I talk to enterprise email decision makers every day. They tell me that it is fine to outsource incoming email. After all, this mail comes from the Internet anyway. However, these same customers tell me that they are afraid to outsource their outbound and internal email handling. (Internal email is email in which all the senders and recipients are within a company.) Generally, there are two reasons given:
- It is dangerous to let a third party hold your most confidential email, which includes much of the internal email. If the third party receives a subpoena for your mail, would they fight the request on your behalf when they have nothing to gain by fighting? Or, would they cooperate with authorities (or the other side) to protect their interests?
It can get worse. For certain types of investigations, it may be illegal under the Patriot Act for the third party to tell you of the search for your email.
- The amount of network bandwidth required to send internal mail to an outsourced provider is enormous. Companies like Postini can easily archive external mail by intercepting it before it reaches you. But, internal mail must be routed to the outsourced vendor, which can more than double bandwidth costs.
If you are already using Google for your business email, then the Google/Postini match is ideal in regards to bandwidth utilization. All the mail is at Google anyway. But, companies with their own email systems cannot afford the Internet costs for shipping that much mail to Google for processing.
These reasons make sense. Therefore, while I believe that the Google/Postini marriage helps the viability of Google Mail, I do not see enterprise customers willingly handing over their precious internal email to a third party. So, I have to wonder if all of this acquisition activity is being driven by investors in love with the outsourced business model -- not the enterprise customer.
Below is some of the examples of the recent activity reported in High Contrast:
- Symantec bought
- Veritas (July 2005), which bought KVS, an email archiving and discovery company. (Aug 2004) KVS’s technology has been packaged into managed service offerings since 2004 by companies such as AT&T.
- IMLogic, an IM security/archiving company (Jan 2006)

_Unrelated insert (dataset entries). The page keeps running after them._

Crystal; Space group; System; Functional; Remark; Result
CoAlO3; P63/mmc; Si on Al's site; ML-HSE06; further charges may be stable; ε(+1/0) − Ev 3.08 eV
hexagonal N1 Sb1 Zn3(0001) surface; P63/mmc, #194; from the bulk band edges; ML-r2SCAN+rVV10; -; ionization potential 4.48 eV
HfTe5 (010)/BaTe3 (100); -; -; ML-r2SCAN+rVV10 with HSE06 band edges; this method failed a lab check; φBn 0.36 eV
monoclinic As4 Nb7 Ni4 V1; P21/m, #11; -; ML-r2SCAN, from the Fermi surface; -; average unscreened plasma frequency 2.03 eV
ZrBiFeO5; P21/c; -; ML-r2SCAN+U; -; electron band mass 16.8 mₑ
Lu16Zr15PO55N; Pm; at 300 K; ML-r²SCAN; -; lattice contribution to thermal conductivity in the isotopically pure limit 3.10 W/m·K
orthorhombic Bi1 Ca1 Ir1 La1; Cmc21, #36; -; ML-r²SCAN; -; free-carrier plasma frequency 2.47 eV
monoclinic Ac1 S1 Se1; P21/c, #14; -; ML-r²SCAN; -; ion-clamped dielectric constant (r²SCAN) 8.7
Estimates, from a fitted model

# ML-estimated band gap [electronvolts]; ML-estimated formation enthalpy [eV/atom]; ML-estimated thermal conductivity [W/(m K)]; ML-estimated melting point [K]; ML-estimated modulus of compression [GPa]
Nd2SiSe5: 1.8, -1.58, 0.97, 1532, 59
BrFeSe: 1.4, -0.55, 3.33, 886, 20.8
PdS2Br6: 1.8, -0.28, 1.48, 435, 11.2
K2RuO3: 0.68, -1.53, 2.41, 1157, 50
KGdCdS3: 3.4, -1.66, 1.47, 1434, 36.2
Ho0.85La0.15ClO: 5.7, -3.48, 2.30, 1739, 89
Nd0.94Gd0.06BiO3 (C2/c): 2.9, -2.50, 1.17, 1636, 89
Rb9In13Se24: 2.3, -1.00, 0.93, 1081, 19.8
Li4CaCu2Te5O20: 2.8, -1.58, 2.94, 1223, 93
Mg2WSeO7: 4.5, -2.22, 1.91, 1286, 63
Cu0.97Na0.03SbSe2 (Pnma): 1.0, -0.26, 1.42, 797, 41.9
Sb2HgAs7O15: 3.1, -1.32, 1.23, 760, 28.5
Zn0.9Be0.1Te: 2.5, -0.59, 5.3, 1405, 53
Cd0.04Ga0.96Sb0.95Te0.05: 0.73, -0.21, 9.9, 930, 55
Ga3P2N (Cc): 2.0, -0.51, 19.9, 1593, 115
Cu1.222Ga5.187Se6.751Cl0.84: 1.9, -0.76, 2.00, 1259, 46.3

- Iron Mountain, once a boxes-on-trucks-and-in-caves company, bought online backup player Connected (Oct 2004), put its leadership team in charge of Iron Mountain Digital and set out to create the most scalable outsourced digital content discovery and archiving platform.
- Autonomy, one of the key players in enterprise search, bought discovery and archiving vendor Zantaz last week for $375M, which in turn had bought hosted e-discovery vendor Steelpoint. (Aug 2004)
- Yesterday Google announced it will acquire Postini for $625M, a hosted content discovery, security and archiving player.
- Even Tumbleweed wants to buy a hosted email archiving vendor.